What is needed: Write out again, exactly, the lines below starting at the one with "Computed values" and ending at the one with "PBE+D3(BJ) gives substitutional".

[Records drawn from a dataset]
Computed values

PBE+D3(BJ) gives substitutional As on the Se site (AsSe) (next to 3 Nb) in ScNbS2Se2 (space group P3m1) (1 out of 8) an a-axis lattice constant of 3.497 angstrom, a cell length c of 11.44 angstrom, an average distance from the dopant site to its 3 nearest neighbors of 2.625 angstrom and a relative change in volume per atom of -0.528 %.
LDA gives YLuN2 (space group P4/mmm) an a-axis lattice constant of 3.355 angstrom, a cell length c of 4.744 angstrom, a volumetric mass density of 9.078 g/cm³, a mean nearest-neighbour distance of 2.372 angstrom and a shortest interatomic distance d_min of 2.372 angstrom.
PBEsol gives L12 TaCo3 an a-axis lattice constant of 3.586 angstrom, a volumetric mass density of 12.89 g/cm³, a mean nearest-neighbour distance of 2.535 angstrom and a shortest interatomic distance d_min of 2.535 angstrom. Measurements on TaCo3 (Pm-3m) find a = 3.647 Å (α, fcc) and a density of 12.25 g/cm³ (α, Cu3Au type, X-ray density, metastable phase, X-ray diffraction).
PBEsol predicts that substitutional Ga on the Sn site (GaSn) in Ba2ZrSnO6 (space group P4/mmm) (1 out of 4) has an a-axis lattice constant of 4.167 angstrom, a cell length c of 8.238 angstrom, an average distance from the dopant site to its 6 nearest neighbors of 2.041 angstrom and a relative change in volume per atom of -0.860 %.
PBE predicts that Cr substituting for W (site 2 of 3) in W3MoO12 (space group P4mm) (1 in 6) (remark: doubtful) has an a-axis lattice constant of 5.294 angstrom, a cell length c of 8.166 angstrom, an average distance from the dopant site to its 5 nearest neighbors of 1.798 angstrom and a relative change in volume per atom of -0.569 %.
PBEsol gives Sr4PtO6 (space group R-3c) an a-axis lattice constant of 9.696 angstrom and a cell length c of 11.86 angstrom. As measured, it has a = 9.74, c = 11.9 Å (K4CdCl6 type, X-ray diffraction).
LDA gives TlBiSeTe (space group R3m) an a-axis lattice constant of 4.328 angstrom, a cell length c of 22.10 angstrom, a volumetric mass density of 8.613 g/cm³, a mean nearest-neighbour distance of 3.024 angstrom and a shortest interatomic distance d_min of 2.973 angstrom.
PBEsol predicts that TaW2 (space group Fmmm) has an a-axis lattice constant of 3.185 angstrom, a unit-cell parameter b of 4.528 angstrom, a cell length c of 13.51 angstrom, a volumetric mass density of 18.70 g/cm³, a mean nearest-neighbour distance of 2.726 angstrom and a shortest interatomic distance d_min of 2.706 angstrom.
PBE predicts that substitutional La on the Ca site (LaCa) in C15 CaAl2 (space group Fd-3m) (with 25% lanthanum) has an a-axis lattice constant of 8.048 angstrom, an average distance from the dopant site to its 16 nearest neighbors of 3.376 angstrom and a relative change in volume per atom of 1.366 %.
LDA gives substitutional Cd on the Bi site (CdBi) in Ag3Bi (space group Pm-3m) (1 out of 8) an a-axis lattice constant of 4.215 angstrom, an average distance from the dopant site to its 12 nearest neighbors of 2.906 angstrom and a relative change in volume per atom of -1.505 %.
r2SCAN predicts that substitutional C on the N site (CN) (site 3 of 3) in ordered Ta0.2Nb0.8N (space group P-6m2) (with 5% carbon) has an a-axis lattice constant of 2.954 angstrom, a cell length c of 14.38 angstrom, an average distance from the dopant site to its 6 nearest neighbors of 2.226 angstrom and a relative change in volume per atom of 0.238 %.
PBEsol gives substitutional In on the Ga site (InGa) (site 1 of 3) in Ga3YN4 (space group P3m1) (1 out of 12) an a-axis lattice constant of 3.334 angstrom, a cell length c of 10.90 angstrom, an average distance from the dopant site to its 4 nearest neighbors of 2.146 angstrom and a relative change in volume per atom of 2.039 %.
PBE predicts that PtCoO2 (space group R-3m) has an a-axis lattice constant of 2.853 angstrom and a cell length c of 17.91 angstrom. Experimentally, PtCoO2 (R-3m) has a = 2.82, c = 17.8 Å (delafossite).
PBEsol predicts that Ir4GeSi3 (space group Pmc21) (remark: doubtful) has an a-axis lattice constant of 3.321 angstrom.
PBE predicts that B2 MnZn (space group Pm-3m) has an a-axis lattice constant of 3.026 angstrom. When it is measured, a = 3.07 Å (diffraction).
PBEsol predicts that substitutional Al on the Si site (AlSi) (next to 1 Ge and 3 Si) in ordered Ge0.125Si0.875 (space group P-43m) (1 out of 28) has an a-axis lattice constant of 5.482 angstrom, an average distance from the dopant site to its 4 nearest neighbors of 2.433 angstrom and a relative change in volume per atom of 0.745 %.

* * *

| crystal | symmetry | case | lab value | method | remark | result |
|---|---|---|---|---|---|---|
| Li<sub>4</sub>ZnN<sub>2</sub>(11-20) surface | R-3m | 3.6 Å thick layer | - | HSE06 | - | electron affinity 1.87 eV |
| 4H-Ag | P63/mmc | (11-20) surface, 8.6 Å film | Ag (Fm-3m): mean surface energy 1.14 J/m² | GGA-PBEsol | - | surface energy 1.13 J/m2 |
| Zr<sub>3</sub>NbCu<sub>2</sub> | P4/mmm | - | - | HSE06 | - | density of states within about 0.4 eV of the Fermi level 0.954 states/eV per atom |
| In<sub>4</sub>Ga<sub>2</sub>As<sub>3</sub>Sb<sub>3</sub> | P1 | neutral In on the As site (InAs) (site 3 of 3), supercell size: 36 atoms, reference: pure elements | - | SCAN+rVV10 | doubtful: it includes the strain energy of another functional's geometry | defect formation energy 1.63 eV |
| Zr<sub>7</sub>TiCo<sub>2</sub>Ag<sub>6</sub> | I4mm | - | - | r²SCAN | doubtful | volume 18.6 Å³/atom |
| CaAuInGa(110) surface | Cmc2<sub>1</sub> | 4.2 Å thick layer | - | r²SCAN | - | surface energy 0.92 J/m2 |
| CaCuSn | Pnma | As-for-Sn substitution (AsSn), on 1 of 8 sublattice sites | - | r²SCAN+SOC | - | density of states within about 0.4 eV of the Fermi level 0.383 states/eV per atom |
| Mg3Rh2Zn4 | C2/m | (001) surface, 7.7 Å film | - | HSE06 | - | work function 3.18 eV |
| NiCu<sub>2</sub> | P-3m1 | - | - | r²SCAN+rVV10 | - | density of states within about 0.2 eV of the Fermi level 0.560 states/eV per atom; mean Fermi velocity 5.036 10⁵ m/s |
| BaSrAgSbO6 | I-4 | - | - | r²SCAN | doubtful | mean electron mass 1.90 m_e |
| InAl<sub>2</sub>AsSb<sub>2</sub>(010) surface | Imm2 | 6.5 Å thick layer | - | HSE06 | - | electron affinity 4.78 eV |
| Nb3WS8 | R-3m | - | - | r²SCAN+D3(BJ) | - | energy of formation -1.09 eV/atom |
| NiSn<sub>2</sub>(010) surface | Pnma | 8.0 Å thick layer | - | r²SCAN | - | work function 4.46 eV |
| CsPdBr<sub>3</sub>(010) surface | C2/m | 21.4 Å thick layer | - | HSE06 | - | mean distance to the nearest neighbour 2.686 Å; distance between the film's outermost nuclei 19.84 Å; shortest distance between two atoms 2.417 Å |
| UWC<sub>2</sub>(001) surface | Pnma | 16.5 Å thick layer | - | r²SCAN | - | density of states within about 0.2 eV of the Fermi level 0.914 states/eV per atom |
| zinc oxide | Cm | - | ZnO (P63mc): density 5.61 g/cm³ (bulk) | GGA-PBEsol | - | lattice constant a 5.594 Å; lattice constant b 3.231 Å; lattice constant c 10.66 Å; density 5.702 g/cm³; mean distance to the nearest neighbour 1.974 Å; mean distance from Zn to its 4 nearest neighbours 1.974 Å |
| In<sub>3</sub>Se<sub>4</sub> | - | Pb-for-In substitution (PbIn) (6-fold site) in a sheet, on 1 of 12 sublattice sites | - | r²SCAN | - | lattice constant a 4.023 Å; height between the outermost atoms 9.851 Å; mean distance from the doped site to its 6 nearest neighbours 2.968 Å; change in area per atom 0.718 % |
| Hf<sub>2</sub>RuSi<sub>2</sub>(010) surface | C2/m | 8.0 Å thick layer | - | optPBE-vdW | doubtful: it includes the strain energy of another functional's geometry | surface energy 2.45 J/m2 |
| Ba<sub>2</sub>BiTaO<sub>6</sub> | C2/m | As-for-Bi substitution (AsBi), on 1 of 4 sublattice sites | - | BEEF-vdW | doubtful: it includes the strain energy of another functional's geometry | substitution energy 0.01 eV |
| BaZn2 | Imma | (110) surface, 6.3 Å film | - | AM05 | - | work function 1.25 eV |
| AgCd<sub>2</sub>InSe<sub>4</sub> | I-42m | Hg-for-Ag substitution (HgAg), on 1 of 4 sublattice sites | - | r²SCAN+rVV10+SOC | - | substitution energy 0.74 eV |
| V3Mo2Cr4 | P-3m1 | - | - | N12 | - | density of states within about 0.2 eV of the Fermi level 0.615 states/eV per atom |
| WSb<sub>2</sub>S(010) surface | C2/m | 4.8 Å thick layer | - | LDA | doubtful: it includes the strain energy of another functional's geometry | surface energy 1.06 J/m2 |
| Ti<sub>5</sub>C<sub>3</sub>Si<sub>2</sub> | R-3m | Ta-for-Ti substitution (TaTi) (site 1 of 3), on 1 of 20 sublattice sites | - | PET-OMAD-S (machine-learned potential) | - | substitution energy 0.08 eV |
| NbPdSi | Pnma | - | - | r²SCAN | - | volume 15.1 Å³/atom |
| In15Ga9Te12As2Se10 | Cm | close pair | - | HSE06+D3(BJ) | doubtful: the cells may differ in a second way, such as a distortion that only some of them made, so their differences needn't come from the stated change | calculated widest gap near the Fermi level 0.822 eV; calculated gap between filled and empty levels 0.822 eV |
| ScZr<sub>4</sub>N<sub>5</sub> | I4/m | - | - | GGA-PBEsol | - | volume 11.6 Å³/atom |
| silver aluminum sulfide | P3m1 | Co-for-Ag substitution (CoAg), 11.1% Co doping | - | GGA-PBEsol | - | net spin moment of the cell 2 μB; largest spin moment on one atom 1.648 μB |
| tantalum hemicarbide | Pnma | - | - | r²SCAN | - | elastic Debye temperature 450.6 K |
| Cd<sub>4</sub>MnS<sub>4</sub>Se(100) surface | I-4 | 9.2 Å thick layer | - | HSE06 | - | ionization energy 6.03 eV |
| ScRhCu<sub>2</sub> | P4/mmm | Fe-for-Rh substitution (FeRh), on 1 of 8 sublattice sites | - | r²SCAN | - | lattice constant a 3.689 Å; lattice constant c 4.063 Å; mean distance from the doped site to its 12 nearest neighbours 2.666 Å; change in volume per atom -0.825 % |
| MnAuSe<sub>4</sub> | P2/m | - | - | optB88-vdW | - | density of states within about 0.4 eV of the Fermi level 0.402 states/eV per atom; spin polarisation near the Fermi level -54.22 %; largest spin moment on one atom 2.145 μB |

Answer box:
Computed values

PBE+D3(BJ) gives substitutional As on the Se site (AsSe) (next to 3 Nb) in ScNbS2Se2 (space group P3m1) (1 out of 8) an a-axis lattice constant of 3.497 angstrom, a cell length c of 11.44 angstrom, an average distance from the dopant site to its 3 nearest neighbors of 2.625 angstrom and a relative change in volume per atom of -0.528 %.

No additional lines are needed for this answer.